- **What the task asks**:
Using the forum post on RFC 4998 and RFC 6283, answer these questions briefly.
1. Which user was quite adamant about the "one data object. one evidence record thing"?
2. According to the post, what does RFC 6283 include in the tree?
3. To whom does the writer intend to write?

- **Text for analysis**:
____________________

Yes, it really is a bit of free for all isn't it. This is starting to feel more like an episode of Survivor than implementing a standard.

The only catch in the case you mention is what if I've elected to let h2 expire, or even revoked the h2 evidence record somehow? I'd be a bit stuck as there would still be a record out there that makes h2 valid. RFC 6283 appears to remove that possibility by saying it's either a group or a single item. Put another way you could say BC now implements RFC 4998 with the restriction imposed in RFC 6283. @veebee was quite adamant about the whole one data object. one evidence record thing as well, so assuming his recollection was correct the restriction in RFC 6283 is also correct. An errata wouldn't hurt though - it's clear that whoever he corresponded with believed they'd described something in RFC 4998 which really isn't described in RFC 4998.

So, with the new data, no problem verifying that one either. As long as everything else is done correctly we'll read this but the initial node will be regarded as a group, so you can validate for the individual items, or for the collection overall. Likewise, if another parser doesn't insist on only one item in the first partial hash tree, the BC timestamps will also work (whether it's a group, or a 2 single items the calculations are the same, you still walk up the tree one ASN.1 structure at a time, swapping the hash values for concatenation as you go, it's the group/non-group presentation that changes).

One other thing I did notice about RFC 6283 they include data leafs in the tree - so the immediate parent of a single data object is it's hash, just as the immediate parent of a data group is the collective hash of the group. This also diverges from what RFC 4998 says unless the way a parent node in RFC 4998 isn't quite as it sounds.

I'm going to try and write to the authors myself as well. We're probably starting to approach the first run of old timestamp certificates going sour, so I think this particular bit of technology is going to become more important. A bit of extra clarity in the standard would really help.

____________________

- **Recorded information**:
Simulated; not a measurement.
{"formula": "Cs3NaPu2I9", "space_group": "C2/m", "property": "electric field gradients and quadrupole couplings", "method": {"name": "r²SCAN+U (U = 1 eV on Pu)", "program": "dft", "known_error": "In our tests on 74 crystals, none a known magnet or with a U, 83 quadrupole couplings lay typically 10% from the measured ones, but small ones can be far off, and in four salts with nearly degenerate d orbitals Fe's Mössbauer splittings were mostly 1.6 to 3 times too large."}, "notes": ["The gradients are for atoms at rest. Vzz is the tensor's principal value of largest size. A coupling is the size of eQVzz/h, for the isotope's tabulated quadrupole moment Q (Stone, IAEA, INDC(NDS)-0833, 2021). A site's number counts its element's sites in the structure's order.", "Spin–orbit coupling is left out, which can move the gradients at and beside Pu and I. In our tests it moved some heavy elements' by next to nothing, and Bi's in Bi₂Se₃ by over half.", "The gradients are those of the magnetic state, whose order, uneven filling of the orbitals or slight distortion can give a site a gradient or an asymmetry that the structure's symmetry forbids. Where it makes a site's atoms differ, the largest is given. An NQR line leaves out the hyperfine field of that order, which would split it.", "The remaining notes are on the crystal's structure and ground state.", "In our tests, r²SCAN+U put plutonium's dihalides, Pu₂Cl₅ and Pu₂Br₅ 40 to 110 meV per atom below mixtures of the metal and the trihalide. That is doubtful, since a study of the phase diagram of Pu and PuCl₃ found no lower chloride (Los Alamos report LADC-5728).", "The ground state's moments on plutonium are the spins alone, without the orbital moments that spin–orbit coupling brings. The real moments on plutonium, and their order, may be quite different, and in many such metals they vanish.", "r²SCAN+U can choose the wrong magnetic order, or give one to a crystal that really has none."], "caution": "Some of these results are doubtful; see the notes after them.", "values": {"sites": {"Cs1": {"Vzz_1e21_V_per_m2": -2.67, "asymmetry": 0.08, "isotope": "133Cs", "quadrupole_coupling_size_MHz": 0.221, "highest_NQR_line_MHz": 0.047}, "Cs2": {"Vzz_1e21_V_per_m2": 1.15, "asymmetry": 0.03, "isotope": "133Cs", "quadrupole_coupling_size_MHz": 0.096, "highest_NQR_line_MHz": 0.02}, "Na": {"Vzz_1e21_V_per_m2": -0.2, "asymmetry": 0.16, "isotope": "23Na", "quadrupole_coupling_size_MHz": 0.494, "highest_NQR_line_MHz": 0.248}, "Pu": {"Vzz_1e21_V_per_m2": null}, "I1": {"Vzz_1e21_V_per_m2": 13.5, "asymmetry": 0.14, "Vzz_axis": "towards a neighbouring Pu", "isotope": "127I", "quadrupole_coupling_size_MHz": 224, "highest_NQR_line_MHz": 66.9}, "I2": {"Vzz_1e21_V_per_m2": 16.0, "asymmetry": 0.18, "Vzz_axis": "towards a neighbouring Pu", "isotope": "127I", "quadrupole_coupling_size_MHz": 266, "highest_NQR_line_MHz": 79.4}, "I3": {"Vzz_1e21_V_per_m2": 9.14, "asymmetry": 0.08, "Vzz_axis": "along its bonds to Na and Pu", "isotope": "127I", "quadrupole_coupling_size_MHz": 152, "highest_NQR_line_MHz": 45.6}, "I4": {"Vzz_1e21_V_per_m2": 9.98, "asymmetry": 0.06, "Vzz_axis": "along its bonds to Na and Pu", "isotope": "127I", "quadrupole_coupling_size_MHz": 166, "highest_NQR_line_MHz": 49.8}}}, "structure": {"cell": {"a": 15.271, "b": 8.862, "c": 10.89, "beta": 90.26}, "sites": [["Cs", "2a", 0, 0, 0], ["Cs", "4i", 0.3304, 0, 0.3499], ["Na", "2c", 0, 0, 0.5], ["Pu", "4i", 0.3304, 0, 0.8243], ["I", "2b", 0, 0.5, 0], ["I", "4e", 0.25, 0.25, 0], ["I", "4i", 0.1518, 0, 0.6877], ["I", "8j", 0.095, 0.2484, 0.343]], "relaxed_in": "r²SCAN+U (U = 1 eV on Pu)", "starting_structure": "a calculated one from the Alexandria database"}, "ground_state": {"method": "r²SCAN+U", "program": "dft", "energy_above_hull_meV_per_atom": 0, "magnetic_order": "ferromagnetic", "kind_of_order_is_decided_in_this_method": false}, "notes_on_the_results": {"notes": ["In 10²¹ V/m², Vzz comes out as −4.44 (asymmetry 0.52) at Pu. That isn't given as a value, since the f shell may be partly filled, and this calculation can't be relied on for which of its orbitals are filled.", "By Löwdin's projections, I1's p orbital along the axis of Vzz holds 1.70 electrons, and the two across it 1.82 each on average; I2's p orbital along the axis of Vzz holds 1.68 electrons, and the two across it 1.82 each on average; I4's p orbital along the axis of Vzz holds 1.76 electrons, and the two across it 1.83 each on average. These counts move charge from anions to cations, so they compare only between sites with like neighbours, and to about 0.03 electron. In our tests an imbalance of under 0.2 electron followed the gradient poorly.", "At Cs1, Cs2 and Na, a coarser mesh of k-points may change the gradient by up to a quarter, or by 0.04 × 10²¹ V/m² where it is small.", "The remaining notes are on the crystal's structure and ground state.", "The crystal's relaxation began in space group P-3m1 with 15 atoms in the primitive cell, and didn't keep that symmetry.", "The magnetic order is undecided, since the lowest states are too close to rank with confidence.", "The electrons with a U may settle in several states, and this is the lowest that a search found in this cell. An order of f orbitals can distort a crystal far more here than it really does.", "The ground state's Fermi level lies less than 0.1 eV above a gap of about 0.9 eV, with 1 electron between them for every 15 atoms, and about 0.1 eV below a gap of about 0.6 eV, with 1 hole between them for every 15 atoms.", "The crystal comes out as a metal with its U, which suits insulators: a U favours moments, and an order of charges or orbitals that would open a gap can be missed."]}, "run_times": {"this_property": ["r²SCAN+U single point with electric field gradients, 2 runs (15 atoms, spin-polarised): 4.0 min (144 k-points) and 5.3 min (240 k-points) on 16 vCPUs (Intel Xeon).", "r²SCAN+U single point (15 atoms, 256 k-points, spin-polarised): 6.7 min on 16 vCPUs (Intel Xeon).", "Together these used 4.3 vCPU-hours."]}}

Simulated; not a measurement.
{"formula": "NiHfCl6", "space_group": "P-31c", "property": "effective masses", "method": {"name": "r²SCAN+U+rVV10 without spin–orbit coupling or phonons, as the bare bands' conductivity masses, averaged over each edge's carriers at 300 K", "program": "The DFT code and BoltzTraP2 26.3.1"}, "notes": ["A carrier's mass is the harmonic mean over directions.", "The distance to the next band is the least at one k-point, among the states within 0.1 eV of the edge.", "The moments are held in their order, which a real crystal may have lost at 300 K. Another order, even of nearly the same energy, can halve or double a heavy mass.", "Values are capped at 50 mₑ. A heavier mass is only rough, and the interpolation's noise can make it far too light.", "These masses can depend strongly on the U, and with the same U two codes differed by a quarter in one of our tests. Real carriers in such a crystal may hop as small polarons, which are left out.", "Coordinates of k are in the reciprocal axes of the conventional cell.", "The remaining notes are on the crystal's structure and ground state.", "In our tests on five chlorides and bromides, the gap in r²SCAN with a U was up to 1.5 eV too narrow.", "r²SCAN+U+rVV10 can choose the wrong magnetic order, or give one to a crystal that really has none."], "caution": "Some of these results are doubtful; see the notes after them.", "structure": {"cell": {"a": 6.155, "c": 11.708}, "sites": [["Ni", "2a", 0, 0, 0.25], ["Hf", "2c", "1/3", "2/3", 0.25], ["Cl", "12i", 0.0165, 0.3287, 0.131]], "relaxed_in": "r²SCAN+U+rVV10 (U = 2.4 eV on Ni)", "starting_structure": "a calculated one, made by putting other elements into a structure from the Materials Project or the Crystallography Open Database and relaxing it with the learned potential PET-OMat"}, "values": {"electron_mass_mₑ": "over 50", "electron_masses_by_direction_mₑ": {"in the ab plane": "over 50", "along c": "over 50"}, "electron_density_of_states_mass_mₑ": 28, "effective_density_of_conduction_states_at_300_K_per_cm3": 3.7e+21, "conduction_bottom_at": "near k = (0.33, 0.33, 0.08)", "distance_to_the_next_conduction_band_of_its_spin_eV": 0.0, "hole_mass_mₑ": 7.7, "hole_masses_by_direction_mₑ": {"in the ab plane": 5.4, "along c": "over 50"}, "hole_density_of_states_mass_mₑ": 15, "effective_density_of_valence_states_at_300_K_per_cm3": 1.5e+21, "valence_top_at": "near k = (0.67, −0.33, 0.43)", "distance_to_the_next_valence_band_of_its_spin_eV": 0.0}, "ground_state": {"method": "r²SCAN+U+rVV10", "program": "dft", "energy_above_hull_meV_per_atom": 0, "magnetic_order": "antiferromagnetic"}, "notes_on_the_results": {"notes": ["Electrons, whose edge lies at a point near k = (0.33, 0.33, 0.08): 53 mₑ in the ab plane and 500 along c, with a harmonic mean of 76. Their density-of-states mass, with all bands and valleys, is 28.0 mₑ. At the edge's own wavevector, the next band of its spin lies 0.04 eV higher. Among the states within 0.1 eV of the edge, that vertical distance falls to zero.", "The valence band comes within 0.02 eV of its top at a point near k = (0.33, 0.33, 0.08) too.", "Holes, whose edge lies at a point near k = (0.67, −0.33, 0.43): 5.40 mₑ in the ab plane and 52 along c, with a harmonic mean of 7.70. Their band comes within 0.02 eV of that edge at a point near k = (0.33, 0.33, 0.08), where the gap counts as direct. Their density-of-states mass, with all bands and valleys, is 15.1 mₑ. At the edge's own wavevector, the next band of its spin lies 0.08 eV lower. Among the states within 0.1 eV of the edge, that vertical distance falls to zero."], "on_the_method": {"known_error": "We have no test on magnets or on bands as narrow as its electrons' and holes', whose masses depend strongly on the functional and the U, and whose real carriers often hop as small polarons."}}, "run_times": {"this_property": ["r²SCAN+U+rVV10 single point with band energies, 6 runs (16 atoms, 144 k-points, spin-polarised): from 19 s (bands at 2 k-points) to 4.7 min (bands at 320 k-points) on 16 vCPUs (Intel Xeon), summing to 11 min.", "BoltzTraP2, band interpolation and Boltzmann transport (16 atoms, 22 bands, 132 irreducible k-points): 10 s on 4 vCPUs (Intel Xeon).", "Together these used 2.9 vCPU-hours."]}}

____________________

- **Expected answer**:
1. @veebee
2. Data leafs
3. The authors